ClickHouse Release 25.1

Another month goes by, which means it’s time for another release!

ClickHouse version 25.1 contains 15 new features 🦃 36 performance optimizations ⛸️ 77 bug fixes 🏕️

In this release, we’ve accelerated the parallel hash join algorithm using a two-level hash map, introduced MinMax indices at the table level, improved Merge tables, added auto-increment functionality, and more!

A special welcome to all the new contributors in 25.1! The growth of ClickHouse's community is humbling, and we are always grateful for the contributions that have made ClickHouse so popular.

Below are the names of the new contributors:

Artem Yurov, Gamezardashvili George, Garrett Thomas, Ivan Nesterov, Jesse Grodman, Jony Mohajan, Juan A. Pedreira, Julian Meyers, Kai Zhu, Manish Gill, Michael Anastasakis, Olli Draese, Pete Hampton, RinChanNOWWW, Sameer Tamsekar, Sante Allegrini, Sergey, Vladimir Zhirov, Yutong Xiao, heymind, jonymohajanGmail, mkalfon, ollidraese

Hint: if you’re curious how we generate this list… here.
◇ ◇ ◇ ◇ ◇
Check each statement against the ClickHouse 25.1 release text and reply yes or no, quoting the exact words that decide it: (a) the release contains more new features than bug fixes; (b) MinMax indices were introduced at the table level; (c) the parallel hash join algorithm was accelerated using a three-level hash map.

[Extracted data]
◇ ◇ ◇ ◇ ◇
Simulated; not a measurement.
{"formula": "Na3Sc3ZrSe8", "space_group": "R-3m", "property": "effective masses", "method": {"name": "r²SCAN without spin–orbit coupling or phonons, as the bare bands' conductivity masses, averaged over each edge's carriers at 300 K", "program": "The DFT code and BoltzTraP2 26.3.1", "known_error": "In our tests against HSE06 with spin–orbit coupling, r²SCAN's mean masses were 8% off for the electrons of 12 semiconductors and 13% off for the holes of nine, which were mostly too light."}, "notes": ["A carrier's mass is the harmonic mean over directions.", "The distance to the next band is the least at one k-point, among the states within 0.1 eV of the edge.", "Spin–orbit coupling splits a degenerate valence top, and can make the holes' density-of-states mass lighter.", "The remaining notes are on the crystal's structure and ground state.", "The gap in r²SCAN is typically 20 to 30% too narrow, by our tests."], "structure": {"cell": {"a": 7.792, "c": 20.87}, "sites": [["Na", "9d", 0.5, 0, 0.5], ["Sc", "9e", 0.5, 0, 0], ["Zr", "3a", 0, 0, 0], ["Se", "6c", 0, 0, 0.2603], ["Se", "18h", 0.1669, 0.8331, 0.5938]], "relaxed_in": "r²SCAN", "starting_structure": "a calculated one from the Alexandria database"}, "values": {"electron_mass_mₑ": 0.89, "electron_masses_by_direction_mₑ": {"in the ab plane": 0.72, "along c": 1.7}, "electron_density_of_states_mass_mₑ": 1.2, "effective_density_of_conduction_states_at_300_K_per_cm3": 3.3e+19, "conduction_bottom_at": "Γ", "distance_to_the_next_conduction_band_eV": 0.02, "hole_mass_mₑ": 0.56, "hole_masses_by_direction_mₑ": {"in the ab plane": 0.38, "along c": 7.5}, "hole_density_of_states_mass_mₑ": 1.5, "effective_density_of_valence_states_at_300_K_per_cm3": 4.4e+19, "valence_top_at": "Γ", "distance_to_the_next_valence_band_eV": 0.0}, "ground_state": {"method": "r²SCAN", "program": "dft", "energy_above_hull_meV_per_atom": 0, "magnetic_order": "none"}, "notes_on_the_results": {"notes": ["Two bands meet at the valence top, to within 5 meV."]}, "run_times": {"this_property": ["r²SCAN single point with band energies (15 atoms, 3×3×3 k-mesh, bands at 24 k-points): 18 s on 4 vCPUs (Intel Xeon).", "r²SCAN single point with band energies, 5 runs (15 atoms, 3×3×3 k-mesh): from 11 s (bands at 167 k-points) to 30 s (bands at 249 k-points) on 16 vCPUs, summing to 87 s.", "BoltzTraP2, band interpolation and Boltzmann transport (15 atoms, 6 bands, 536 irreducible k-points): 22 s on 4 vCPUs (AMD EPYC).", "Together these used 26 vCPU-minutes."]}}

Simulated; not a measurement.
{"formula": "BiOBr", "space_group": "P4/nmm", "property": "lattice thermal conductivity", "of": {"temperature_K": 300}, "method": {"name": "the phonons' Boltzmann equation with three-phonon, four-phonon and isotope scattering, and wave-like tunnelling between branches, on forces from r²SCAN+rVV10", "program": "The DFT code, phono3py 4.13 and FourPhonon 1.3, with our own scripts for the force constants", "known_error": "In our test of r²SCAN+rVV10 near 300 K on 14 crystals of layers or chains, and none of molecules, it was typically a factor of 1.4 from the measured value, and mostly too high."}, "notes": ["The conductivity is a mean over directions, for the perfect lattice as it is at 0 K, whether or not that survives to this temperature.", "The force constants were fitted to the forces in 108 randomly displaced supercells, with Born charges found by perturbation theory with r²SCAN.", "Across weak bonds the value is the least sure: in three layered crystals, other random supercells moved it by 11 to 24%, and the ratio of the best direction to the worst by up to 37%.", "The strongest bonds set the cubic forces' share, which says little of a loosely held atom.", "The carriers' medians are weighted by the heat that each mode carries, and that of the free path needn't be the product of the other two. These medians follow whichever modes still carry the heat, so more scattering can raise them.", "The carriers' speed along a direction is only its part that way, and the figures that name no direction are of the mean.", "Branches are counted from the lowest at each wavevector.", "The phonons' mesh has 2,023 wavevectors, and a listed mode's share of the heat is that of all its equivalent wavevectors together. The modes nearest Γ also stand for the longer waves that the mesh misses, so their shares, and those of the lowest frequencies, depend on the mesh.", "Tunnelling between branches is in the conductivity, and is left out of the shares of the heat and of the medians.", "Wavevectors q are in the reciprocal axes of the conventional cell.", "The vibrations are calculated without spin–orbit coupling, which can shift them with such heavy atoms.", "The remaining notes are on the crystal's structure and ground state.", "Without spin–orbit coupling, a wide gap in r²SCAN+rVV10 of an oxide of Bi is typically within about 10% of the measured edge of absorption.", "With spin–orbit coupling a gap in r²SCAN+rVV10 is usually too narrow, so it needn't be nearer the real one than the gap without."], "values": {"conductivity_W_per_m_K": 3.6, "conductivity_by_axis_W_per_m_K": {"a": 4.9, "b": 4.9, "c": 0.96}, "isotopically_pure_conductivity_W_per_m_K": 3.6, "conductivity_in_100_nm_grains_W_per_m_K": 2.8, "conductivity_by_axis_within_one_100_nm_grain_W_per_m_K": {"a": 3.9, "b": 3.9, "c": 0.71}, "frequency_below_which_heat_is_carried_in_100_nm_grains_cm-1": {"50%": 57, "90%": 304}, "percent_of_heat_by_the_lowest_three_branches_in_100_nm_grains": 62, "lattice_thermal_diffusivity_mm2_per_s": 2.0, "isochoric_heat_capacity_MJ_per_m3_K": 1.8, "heat_carriers": {"median_free_path_nm": 20, "median_speed_km_per_s": 1.8, "median_lifetime_ps": 11, "percent_of_heat_capacity_that_carries_half_the_heat": 3.3}, "heat_carriers_along_the_best_direction": {"median_speed_km_per_s": 1.7, "median_lifetime_ps": 11, "percent_of_heat_capacity_that_carries_half_the_heat": 2.0}, "heat_carriers_along_the_worst_direction": {"median_speed_km_per_s": 0.91, "median_lifetime_ps": 10, "percent_of_heat_capacity_that_carries_half_the_heat": 0.65}, "frequency_below_which_heat_is_carried_cm-1": {"50%": 49, "90%": 269}, "percent_of_heat_by_frequency_cm-1": {"0 to 50": 51, "50 to 100": 30, "100 to 150": 9, "150 to 200": 0, "200 to 250": 0, "250 to 300": 2, "300 to 350": 3, "over 350": 5}, "percent_of_heat_by_branch": {"1": 24, "2": 19, "3": 27, "4": 3, "5": 2, "6": 2, "7 to 18": 23}, "modes_that_carry_the_most_heat": [{"branch": 3, "at": "q = (1/17, 0, 0)", "equivalent_wavevectors": 4, "frequency_cm-1": 19, "speed_km_per_s": 3.8, "lifetime_ps": 44, "percent_of_heat": 2.1}, {"branch": 3, "at": "q = (1/17, 0, 1/7)", "equivalent_wavevectors": 8, "frequency_cm-1": 23, "speed_km_per_s": 3.3, "lifetime_ps": 24, "percent_of_heat": 1.6}, {"branch": 3, "at": "q = (2/17, 1/17, 1/7)", "equivalent_wavevectors": 16, "frequency_cm-1": 45, "speed_km_per_s": 3.4, "lifetime_ps": 14, "percent_of_heat": 1.5}, {"branch": 2, "at": "q = (1/17, 0, 0)", "equivalent_wavevectors": 4, "frequency_cm-1": 13, "speed_km_per_s": 2.6, "lifetime_ps": 67, "percent_of_heat": 1.4}, {"branch": 3, "at": "q = (1/17, 1/17, 1/7)", "equivalent_wavevectors": 8, "frequency_cm-1": 31, "speed_km_per_s": 3.7, "lifetime_ps": 19, "percent_of_heat": 1.4}, {"branch": 3, "at": "q = (2/17, 1/17, 3/7)", "equivalent_wavevectors": 16, "frequency_cm-1": 47, "speed_km_per_s": 2.8, "lifetime_ps": 18, "percent_of_heat": 1.2}, {"branch": 1, "at": "q = (1/17, 0, 1/7)", "equivalent_wavevectors": 8, "frequency_cm-1": 11, "speed_km_per_s": 1.3, "lifetime_ps": 110, "percent_of_heat": 1.2}, {"branch": 3, "at": "q = (2/17, 1/17, 2/7)", "equivalent_wavevectors": 16, "frequency_cm-1": 46, "speed_km_per_s": 3.0, "lifetime_ps": 15, "percent_of_heat": 1.1}], "heat_capacity_weighted_anharmonic_linewidth_percent_of_frequency": 3.2, "cubic_forces_at_classical_thermal_displacements_percent_of_harmonic": 15, "four_phonon_percent_of_heat_carrying_phonons_scattering": 13, "tunnelling_percent_of_conductivity": 3}, "structure": {"origin_choice": 2, "cell": {"a": 3.919, "c": 8.161}, "sites": [["Bi", "2c", 0.25, 0.25, 0.1525], ["O", "2a", 0.75, 0.25, 0], ["Br", "2c", 0.25, 0.25, 0.6576]], "relaxed_in": "r²SCAN+rVV10", "starting_structure": "a measured one from the Crystallography Open Database"}, "ground_state": {"method": "r²SCAN+rVV10", "program": "dft", "energy_above_hull_meV_per_atom": 0, "magnetic_order": "none"}, "notes_on_the_results": {"notes": ["The conductivity would be 20% higher without four-phonon scattering, and 4% lower in the relaxation-time approximation.", "Our own correction for the longest sound waves, which phono3py's mesh samples poorly, gives 5% of the conductivity.", "The grains' walls are taken to scatter every phonon. The conductivity in grains includes 0.12 W/(m K) of tunnelling, which was calculated again with the walls' scattering added to the modes' widths. The values by axis within one grain include tunnelling.", "Tunnelling isn't calculated again for the mean values without four-phonon scattering and with one isotope of each element, but is held at 0.12 W/(m K).", "By the fitted force constants, the lowest optical mode at Γ is 63 cm⁻¹, moving the atoms mostly perpendicular to c, with 70% of its kinetic energy on Br and 29% on Bi; and the lowest mode of the waves that double the cell, at Z, is 21 cm⁻¹, moving the atoms mostly perpendicular to c, with 83% of its kinetic energy on Bi and 13% on Br. Under 40 cm⁻¹ the fit can be off by tens of cm⁻¹, and can hide a weak instability. A mode can be low because its atoms are heavy, so these shares needn't show which atom is held most loosely.", "A separate calculation of its harmonic spectrum, by frozen waves, found no imaginary mode at its own wavevectors."]}, "run_times": {"this_property": ["Drawing of randomly displaced supercells: 1 s on 4 vCPUs (AMD EPYC).", "r²SCAN+rVV10 single point, 112 runs: from 8 s (18 atoms, 12 k-points) to 21 s (30 atoms, 2×2×2 k-mesh) on 4 vCPUs (AMD EPYC), summing to 28 min.", "r²SCAN DFPT permittivity and Born charges with their ground state (6 atoms, 128 k-points, further k-points of its own for the field's response): 14 s on 4 vCPUs (AMD EPYC).", "phono3py and FourPhonon, phonon Boltzmann transport with three-phonon scattering and randomly sampled four-phonon processes, after a fit of force constants to given forces (6 atoms, 2,023 three-phonon q-points): 16 min on 16 vCPUs (AMD EPYC).", "Together these used 6.0 vCPU-hours."]}}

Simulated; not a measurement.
{"formula": "LaMg2ZnP3", "space_group": "P6_3/mmc", "property": "phonon spectrum", "method": {"name": "harmonic phonons by finite displacements in r²SCAN", "program": "The DFT code for the forces and phonopy 4.13 for the interpolation, with our own scripts for the force constants and sums", "known_error": "In our tests of r²SCAN on insulators without moments, the highest optical frequency at Γ, without any longitudinal shift, was typically 1.3% from the measured one (91 crystals) and the entropy at 298 K 1.2% (62), with nine in ten within about 6 and 4%, but one soft polar mode was 30% too low."}, "notes": ["The force constants are from frozen waves at 4 distinct wavevectors, on a superlattice that is at least 8 Å across.", "The LO–TO splitting is from Born charges and ε∞ found by perturbation theory with r²SCAN.", "On a superlattice under 10 Å across the displacements may be off by 5% or more, since it has few of the long waves on which they rest.", "The sums over the modes are given whether or not the crystal survives to each temperature, and leave out anharmonicity and thermal expansion.", "An instability between the calculated wavevectors could be missed, as could a weak one to a uniform strain.", "The Debye temperature is that of a Debye spectrum with the same mean frequency, and can lie far from the usual one, which rests on the sound waves.", "The dispersion's lines are in the reciprocal axes of the conventional cell, and run from Γ up to the wave that doubles the primitive cell. A point with * is interpolated, which is least sure for the lowest branches, and can make a real mode imaginary. At ζ = 0 the longitudinal modes have their shift for that direction. On a superlattice under 10 Å across, a low mode with * can be off by half or more, as one was in our test of HfVGe."], "structure": {"cell": {"a": 4.13, "c": 21.55}, "sites": [["La", "2a", 0, 0, 0], ["Mg", "4f", "1/3", "2/3", 0.6328], ["Zn", "2c", "1/3", "2/3", 0.25], ["P", "2d", "1/3", "2/3", 0.75], ["P", "4f", "1/3", "2/3", 0.0834]], "relaxed_in": "r²SCAN", "starting_structure": "a calculated one, made by putting other elements into a structure from the Materials Project or the Crystallography Open Database and relaxing it with the learned potential PET-OMat"}, "values": {"has_imaginary_modes": false, "highest_frequency_cm-1": 423, "optical_frequencies_at_gamma_cm-1": [33, 33, 39, 39, 46, 46, 56, 57, 79, 122, 122, 128, 128, 129, 129, 132, 132, 151, 188, 228, 253, 260, 283, 283, 284, 284, 284, 292, 292, 294, 294, 295, 295, 296, 296, 352, 352, 384, 423], "frequencies_at_zone_boundary_cm-1": {"A": [21, 21, 21, 21, 42, 42, 44, 44, 44, 44, 68, 68, 124, 124, 124, 124, 131, 131, 131, 131, 171, 171, 246, 246, 283, 283, 283, 283, 290, 290, 293, 293, 293, 293, 295, 295, 295, 295, 352, 352, 423, 423], "M": [70, 76, 78, 79, 84, 88, 98, 98, 122, 126, 148, 153, 153, 158, 162, 163, 180, 180, 200, 213, 215, 224, 238, 247, 255, 259, 274, 275, 280, 281, 286, 287, 294, 303, 303, 309, 309, 313, 318, 330, 367, 368], "L": [73, 73, 78, 78, 87, 87, 98, 98, 124, 124, 149, 149, 156, 156, 162, 162, 180, 180, 205, 205, 221, 221, 243, 243, 256, 256, 275, 275, 280, 280, 287, 287, 302, 302, 303, 303, 309, 309, 326, 326, 367, 367]}, "dispersion_cm-1": {"(ζ, 0, 0)": {"ζ = 0": [0, 0, 0, 33, 33, 39, 39, 46, 47, 56, 57, 79, 122, 122, 128, 128, 129, 132, 132, 138, 151, 188, 228, 253, 260, 283, 284, 284, 284, 292, 292, 293, 294, 295, 295, 296, 296, 352, 352, 357, 384, 423], "ζ = 1/4*": [59, 63, 63, 63, 69, 79, 82, 82, 106, 117, 131, 131, 135, 136, 140, 141, 158, 164, 174, 183, 185, 195, 220, 224, 237, 252, 284, 284, 285, 287, 289, 295, 298, 298, 302, 310, 321, 327, 340, 346, 372, 379], "ζ = 1/2": [70, 76, 78, 79, 84, 88, 98, 98, 122, 126, 148, 153, 153, 158, 162, 163, 180, 180, 200, 213, 215, 224, 238, 247, 255, 259, 274, 275, 280, 281, 286, 287, 294, 303, 303, 309, 309, 313, 318, 330, 367, 368]}, "(ζ, ζ, 0)": {"ζ = 0": [0, 0, 0, 33, 33, 39, 39, 46, 47, 56, 57, 79, 122, 122, 128, 128, 129, 132, 132, 138, 151, 188, 228, 253, 260, 283, 284, 284, 284, 292, 292, 293, 294, 295, 295, 296, 296, 352, 352, 357, 384, 423], "ζ = 1/3*": [76, 76, 84, 84, 116, 116, 119, 119, 127, 128, 160, 160, 167, 167, 190, 195, 196, 200, 200, 202, 212, 212, 241, 241, 244, 244, 251, 251, 283, 283, 294, 294, 298, 298, 299, 300, 314, 314, 316, 317, 366, 366], "ζ = 1/2": [70, 76, 78, 79, 84, 88, 98, 98, 122, 126, 148, 153, 153, 158, 162, 163, 180, 180, 200, 213, 215, 224, 238, 247, 255, 259, 274, 275, 280, 281, 286, 287, 294, 303, 303, 309, 309, 313, 318, 330, 367, 368]}, "(0, 0, ζ)": {"ζ = 0": [0, 0, 0, 33, 33, 39, 39, 46, 46, 56, 66, 79, 122, 122, 128, 128, 129, 129, 132, 132, 151, 194, 228, 260, 283, 283, 284, 284, 284, 292, 292, 293, 294, 294, 295, 295, 296, 296, 352, 352, 423, 423], "ζ = 1/4*": [11, 11, 22, 29, 29, 42, 42, 46, 46, 53, 66, 74, 123, 123, 126, 126, 130, 130, 132, 132, 157, 186, 235, 256, 283, 283, 284, 284, 286, 292, 293, 293, 294, 294, 295, 295, 296, 296, 352, 352, 423, 423], "ζ = 1/2": [21, 21, 21, 21, 42, 42, 44, 44, 44, 44, 68, 68, 124, 124, 124, 124, 131, 131, 131, 131, 171, 171, 246, 246, 283, 283, 283, 283, 290, 290, 293, 293, 293, 293, 295, 295, 295, 295, 352, 352, 423, 423]}}, "density_of_states": {"bin_width_cm-1": 25, "percent_of_modes": [0, 1, 7, 9, 7, 6, 12, 5, 7, 6, 3, 17, 11, 4, 4, 1, 0]}, "mean_frequency_cm-1": 209, "mean_frequency_by_element_cm-1": {"La": 113, "Mg": 233, "Zn": 128, "P": 253}, "debye_temperature_of_the_mean_frequency_K": 402, "widest_gap_cm-1": 9, "branch_groups": [{"branches": 40, "range_cm-1": [0, 357], "kinetic_energy_percent": {"P": 42, "Mg": 28, "La": 15, "Zn": 15}}, {"branches": 2, "range_cm-1": [366, 423], "kinetic_energy_percent": {"P": 54, "Mg": 45}}], "zero_point_energy_meV_per_atom": 38.9, "vibrational_free_energy_meV_per_atom": {"50 K": 39, "100 K": 36, "200 K": 20, "298 K": -5, "600 K": -125, "1000 K": -342}, "vibrational_entropy_J_per_K_mol_atoms": {"50 K": 2.6, "100 K": 8.7, "200 K": 20.4, "298 K": 29.1, "600 K": 45.6, "1000 K": 58.1}, "isochoric_heat_capacity_J_per_K_mol_atoms": {"50 K": 5.3, "100 K": 12.9, "200 K": 20.3, "298 K": 22.6, "600 K": 24.3, "1000 K": 24.7}, "isochoric_specific_heat_at_298_K_J_per_g_K": 0.458, "mean_on_site_force_constant_N_per_m": {"La": 123, "Mg": 86, "Zn": 87, "P": 127}, "rms_displacement_along_one_axis_at_298_K_Å": {"La": 0.08, "Mg": 0.097, "Zn": 0.123, "P": 0.087}, "rms_displacement_along_one_axis_at_0_K_Å": {"La": 0.035, "Mg": 0.059, "Zn": 0.052, "P": 0.051}, "rms_displacement_by_axis_at_298_K_Å": {"La": {"c": 0.089, "perpendicular to c": 0.075}, "Mg": {"c": 0.087, "perpendicular to c": 0.102}, "Zn": {"c": 0.153, "perpendicular to c": 0.104}, "P": {"c": 0.088, "perpendicular to c": 0.086}}}, "ground_state": {"method": "r²SCAN", "program": "dft", "energy_above_hull_meV_per_atom": 0, "magnetic_order": "none"}, "notes_on_the_results": {"notes": ["The optical frequencies at Γ are without the shift of the longitudinal modes, which takes none above the highest.", "The zone's boundary is listed only where a wave doubles the cell. The softest mode there has 42% of its kinetic energy on La, 26% on P, 19% on Zn and 13% on Mg, and moves the atoms mostly perpendicular to c.", "The remaining notes are on the crystal's structure and ground state.", "At its size, the gap in r²SCAN is typically 20 to 40% too narrow, by our tests, and can be under half the real one."]}, "run_times": {"this_property": ["r²SCAN single point (14 atoms, 200 k-points): 25 s on 4 vCPUs (AMD EPYC).", "r²SCAN single point, 29 runs: from 19 s (14 atoms, 200 k-points) to 69 s (28 atoms, 100 k-points) on 16 vCPUs (AMD EPYC), summing to 18 min.", "r²SCAN DFPT permittivity and Born charges with their ground state (14 atoms, 98 k-points, 200-point k-mesh for the density and further k-points of its own for the field's response): 68 s on 16 vCPUs (AMD EPYC).", "phonopy, phonon spectrum and thermal properties from given force constants (14 atoms): 3 s on 4 vCPUs (AMD EPYC).", "phonopy, phonon density of states from given force constants (14 atoms): 3 s on 4 vCPUs (AMD EPYC).", "phonopy, phonon dispersion from given force constants (14 atoms): 2 s on 4 vCPUs (AMD EPYC).", "Together these used 5.2 vCPU-hours."]}}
◇ ◇ ◇ ◇ ◇
[Solution for this exercise]
(a) No: "15 new features 🦃 36 performance optimizations ⛸️ 77 bug fixes"
(b) Yes: "introduced MinMax indices at the table level"
(c) No: "accelerated the parallel hash join algorithm using a two-level hash map"